Come down

After all the excitement of rushing through Peru I took some time to hang around in La Paz and recover for a week or so, which gave me plenty of time to realise that La Paz is a really odd place! For a start it´s the highest capital city in the world, but built in a valley, which I wasn´t expecting. It doesn´t really have much in the way of large shops, but it makes up for this by having everything for sale on the streets. I saw men hawking overcoats and parasols, merchandise slung over their shoulders. I saw a guy selling two sizes of hula hoop, just walking along the street looking for customers. You can even buy dried llama foetuses to bury under your house for good luck. The city is full of shoe shine boys who walk around hassling you if your shoes aren´t shiny enough, and they all wear balaclavas. Old Bolivian ladies in traditional dress push wheelbarrows full of enormous popped corn around the steep streets, selling it by the bag. People dressed as zebras patrol the traffic lights to help people across the street. Every bank has an armed guard, and I´m not talking about batons and hand guns – you have to walk past someone toting at least a shotgun before you can talk to your bank manager. clerical types set up desks on the street with typewriters and fill in official documents for people. And strange as all of these things are the thing I found most interesting was that they had absolutely nothing to do with tourists! This is just how life in Bolivia goes on. Sure there are loads of tourists in La Paz, but apart from the tour operators that line the streets in some areas the city seems oblivious to all the foreigners.

So I spent most of my time in La Paz just wandering around, drinking coffee, relaxing, but when I heard about Cholitas Luchadoras I had to check it out. A Cholita is the traditional Bolivian woman, dressed in petticoats and a bowler hat, normally seen carrying a huge pack on her back, or pushing a wheelbarrow full of popped corn. Luchadoras are fighters, or in this case, wrestlers, in the best pantomime, staged fights tradition. Put the two together and you get tiny Bolivian women getting into the wring with masked, male Bolivian wrestlers.

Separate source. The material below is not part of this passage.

Neural-network predictions for known or invented materials (not calculations):

glassy Si0.78Mg0.22O1.78 by ML-r2SCAN+rVV10 (remark: a learned potential made the glass) -> tensile modulus 73 GPa
glassy Si0.14Se0.42S0.44 by ML-r2SCAN+rVV10 (remark: a learned potential made the glass) -> tensile modulus 10.7 GPa
glassy Si0.7B0.21Li0.09O1.76 by ML-r2SCAN+rVV10 (remark: a learned potential made the glass) -> tensile modulus 56 GPa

The fights happen on a Sunday in El Alto, the city built above the valley that La Paz is in, and the crowd is a mix of curious tourists in the front row seats and locals, bringing their kids along to boo and hiss the rudos (bad guys), and cheer the tecnicos (good guys). Most of the fights were just between guys, which were entertaining enough, but not what we came to see. One of those fights did produce the spectacle of Spiderman being set on fire, and having to run out of the stadium (shed). When the first Cholita vs. guy fight happened the woman took a hell of a beating! At one point the wrestler took off his belt and started whipping her with it – but he got his comeupance when she started throwing him against the ropes, and even diving onto him once she´d thrown him out of the ring! The final bout was the showpiece, two teams of one boy and one girl each, in a no holds barred epic. The rudo Cholita was La Loca, who didn´t like it when you called her crazy! Thing was, she was pretty crazy. While attacking her Cholita opponent she picked up a huge bottle of coke from the crowd, sprayed it randomly at fighter and audience, before throwing the other woman into the shocked crowd, kicking in the security barriers and starting to hit her with a chair – everyone scrambling to get out of the way! The fight ended with La Loca turning on her partner for letting the other team win, and then storming out of the ring having thrown him to the ground. She was something of a crowd pleaser!

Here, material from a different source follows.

Mg3HgO4 (Cmmm, no. 65), Li-for-Hg substitution
functional: ML-r²SCAN with HSE06 band edges
remark: further charges may be stable
trap level Et − Ev (+/0): 0.3 eV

I did eventually make it out of La Paz, but it took running into my Easter Island travel buddy Sarah to do it. She and her sister turned up in La Paz, and just happened to book into the same hostel as me! We decided we´d all head south for a quick tour, so we visited Sucre, Potosi and Uyuni. Sucre was a nice little city, that dinosaurs left their footprints on, or at least nearby, a few million year ago. After taking a look at those, we moved onto Potosi where we bought dynamite and went into the silver mines. The dynamite was a gift for the miners who work there, so we didn´t get to set any off, but we were underground when someone else did in another part of the mountain – the most almighty booms! From Potosi we wrapped up warm and headed for the salt flats at Uyuni. The salt flats are huge, the size of a small country, but so may tourists head out to them now, and head to the same places on them, that it´s hard to find a spot where there isn´t a group of people trying to take trick photographs of each other. Driving back across the flats as the sun set was amazing though, the ground still bright white as the sky darkens above it.

After the tour of the salt flats the girls headed back up to La Paz to climb mountains and then cycle back down them, while I´ve headed further south to Tupiza, which puts me under 3000m for the first time in a while. Somewhere near here is where Butch and Sundance got shot down, and I´d probably head out on a tour, but it seems like a sandstorm has blown into town or something. It´s windy as hell, and the sky is a strange shade of orange! Think maybe I´ll just hang out watching cable TV for a while. Next stop, Argentina!